Why do my husband and I owe so much in taxes every year?
I make $165,000 a year and my husband makes $125,000 a year. We own two houses, and have two mortgages. One mortgage has a balance of $500,000 and the other has an $80,000 balance. We currently file married separate because my husband receives part of his salary from W-9 income and I don't want the tax liability in my name since he isn't diligent in paying them in a timely fashion.
Before we got married six years ago, we had similar income but got tax refunds of about $10,000 or more per year, but now we owe approximately $2,000-$3,000 per year. I only recently started filing taxes as married separate. Our tax liabilities were the same when we filed joint returns. Why do I pay so much in taxes every year?
While the specifics of your tax situation can't be determined without reviewing your tax returns, most likely you are just a victim of the marriage penalty.
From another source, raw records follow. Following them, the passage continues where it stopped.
DFT (PBEsol) gives a neutral K interstitial in Cl6KMnSb (space group P312, No. 149) (27-atom supercell, referenced to the pure elements) a formation energy E_f of -0.68 eV.

MACE-MPA-0 (machine-learned potential) predicts that a neutral Ag monovacancy (site 3 of 4) in Ag7Au4Sb (space group C2/m, No. 12) (36-atom supercell, referenced to the pure elements) has a formation energy E_f of 0.23 eV.

HSE12 gives Ti on the Zr site in As2MgZr2 (space group P4/mbm, No. 127) (1 out of 12) a density of electronic states g(E) within roughly 0.4 eV on either side of the Fermi level of 0.239 states/eV per atom.

r2SCAN+D3(BJ) gives AlIS (space group Pmn21, No. 31) a compression modulus of 18 GPa.

r2SCAN meta-GGA gives the (11-20) surface of Co3Ni (space group R-3m) (7.3 Å film) a γ_surf of 2.60 J m⁻².

DFT (PBEsol) gives the (001) facet of Co2Mn5 (space group C2/c, No. 15) (12.4 Å thick film) (remark: doubtful) an average distance from each atom to its closest neighbor of 2.355 Å, a slab thickness between the outermost nuclei of 11.97 Å and a shortest nearest-neighbor distance of 2.312 Å.

HSE06 hybrid DFT gives Cu on the Ni site in Al9BaNi2 (space group P6/mmm, No. 191) (1 out of 4) a ΔE_sub of 1.85 eV.

r2SCAN meta-GGA predicts that the (010) facet of NbPdSi (space group Pnma, No. 62) (5.6 Å thick film) has a workfunction of 4.46 eV.

HSE06 hybrid DFT predicts that a neutral Si monovacancy in C3Ge3Si2 (space group Fmm2, No. 42) (simulation box of 64 atoms) has a mean outward NN displacement Δr around the defect of 0.034 Å and a largest host-atom relaxation distance of 1.934 Å.

DFT (PBEsol) gives neutral antisite vanadium on the Fe sublattice in Fe3Ta2V (space group R-3m, No. 166) (24-atom supercell, referenced to the pure elements) a formation energy E_f of 0.34 eV.

r2SCAN+D3(BJ) predicts that a neutral Se monovacancy (next to 3 Ba, 1 Ca and 2 Sr) in Ba2CaSe4Sr (space group P2/m, No. 10) (simulation box of 32 atoms) (remark: doubtful) has a total magnetic moment per cell of 0.500 μB and a largest single-site spin moment (m_max) of 0.019 μB.

r2SCAN meta-GGA predicts that C substituting for O in Sr2HfCoO6 (space group I4/mmm) (1 in 18) has a density of electronic states g(E) within roughly 0.4 eV on either side of the Fermi level of 0.232 states/eV per atom, a spin polarisation in the vicinity of the Fermi level of -53.99 %, a total magnetic moment per cell of 1 μB and a largest single-site spin moment (m_max) of 0.402 μB.

r2SCAN meta-GGA gives NbPtRhRu (space group Pmmm, No. 47) a lattice constant a of 3.815 Å, a b lattice parameter of 3.882 Å and a c-axis lattice parameter of 3.987 Å.

r2SCAN meta-GGA predicts that Cr3Mo4 (space group Cmmm, No. 65) has a lattice constant a of 4.806 Å, a b lattice parameter of 8.315 Å and a c-axis lattice parameter of 4.899 Å.

vdW-DF3-opt2 gives Ca2MgNi2 (space group C2/m, No. 12) a density of electronic states g(E) within roughly 0.4 eV on either side of the Fermi level of 0.486 states/eV per atom.

r2SCAN meta-GGA predicts that neutral antisite Zn on the Mg sublattice in ordered CaMg1.5Zn0.5 (space group R-3m, No. 166) (24-atom supercell, referenced to the pure elements) has a formation energy E_f of -0.14 eV.

HSE12s predicts that AuErRuSn (space group I-4m2, No. 119) has a calculated bandgap energy of 0.00 eV.

HSE12s predicts that Ga5O8Zn (space group I-4m2, No. 119) has a density of electronic states g(E) within roughly 0.4 eV on either side of the Fermi level of 0.074 states/eV per atom.

DFT (PBEsol) predicts that the (001) surface of Ga2Al3N5 (space group C2/m) (9.2 Å film) has an electron affinity χ of 3.18 eV.

HSEsol predicts that Hg3InMg3Tl2Y3 (space group Imm2, No. 44) has a calculated bandgap energy of 0.00 eV.

HSE06 hybrid DFT gives a neutral O monovacancy (4-fold site) in Cu2O5Ru (space group C2/m, No. 12) (simulation box of 32 atoms) a density of electronic states g(E) within roughly 0.4 eV on either side of the Fermi level of 0.335 states/eV per atom.

r2SCAN meta-GGA predicts that neutral antisite Sb on the Cu sublattice in CuEuSb (space group P63/mmc, No. 194) (simulation box of 24 atoms) has a total magnetic moment per cell of 56.13 μB and a largest single-site spin moment (m_max) of 6.929 μB.

optB88-vdW predicts that AsNaSr (space group F-43m, No. 216) has a calculated Eg (direct) of 1.468 eV.

HSE06 hybrid DFT predicts that Ta substituting for Nb (site 1 of 5) in Nb14ZnSn (space group P4/mmm) (1 in 28) has a ΔE_sub of 0.09 eV.

DFT-LDA predicts that SSe9Sn3Ta2 (space group P3m1, No. 156) has a density of electronic states g(E) within roughly 0.4 eV on either side of the Fermi level of 0.291 states/eV per atom.

DFT-LDA predicts that TiVW4N6 (space group Pm) has a density of electronic states g(E) within roughly 0.4 eV on either side of the Fermi level of 0.428 states/eV per atom.

MACE-MPA-0 (machine-learned potential) gives the (111) facet of AsNi2 (space group Fm-3m, No. 225) (12.5 Å thick film) a γ_surf of 0.90 J m⁻².

BLYP predicts that the (010) surface of Tl2HfSe3 (space group P21/m) (4.0 Å film) has a calculated Eg (direct) of 1.944 eV.

HISS predicts that a sheet of S2Se2SnW (space group Cm, No. 8) (thickness of 2 layers) (remark: doubtful) has a workfunction of 6.18 eV.

HSEsol predicts that neutral antisite Ti on the Nb sublattice in NbRuTiW (space group Pmmm, No. 47) (simulation box of 32 atoms) has a density of electronic states g(E) within roughly 0.4 eV on either side of the Fermi level of 0.525 states/eV per atom.

PBEsol+D3(BJ) predicts that As on the Te site in ordered InTe0.5Se0.5 (space group P-6m2, No. 187) (25% As substitution) (remark: doubtful) has a total magnetic moment per cell of 0.006 μB and a largest single-site spin moment (m_max) of 0.003 μB.

r2SCAN+rVV10 gives Ni on the Pd site in Be12Pd (space group I4/mmm, No. 139) (1 out of 4) (remark: doubtful: it includes the strain energy of another functional's geometry) a ΔE_sub of 0.86 eV.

When two high-income people get married, they actually owe more taxes than before they were married.
This is because the tax code doesn't double the single tax brackets to get the married filing jointly tax brackets. Instead, married couples get slightly less than double of their previous tax brackets. As a result, the more money each of you make, the more of your total money starts getting taxed at a higher rate than when you were single.
There is a ray of hope though!
The 2017 tax cuts fixed the marriage penalty, so that the married filing joint tax brackets are actually double the single tax brackets. This is true for all but the ultra-high-income tax brackets. You can ask your CPA or financial advisor to provide a projected tax return for next year, which should help you understand what your tax liability should be. Additionally, you can use the projection to change your withholdings to more closely match your income tax liability.
The fastest way to lower your tax liability is avoiding filing married filing separate (MFS). The MFS tax filing has the worst tax brackets other than trusts. Some people would abuse the tax system and social security safety net using the MFS status, so the tax code makes it an undesirable filings status. This may seem unfair to someone like you who isn't abusing the system, but it's the easiest thing the government could do to solve the problem. Talk to your CPA or a financial advisor to see how to solve the W-9 issue without having to file separately.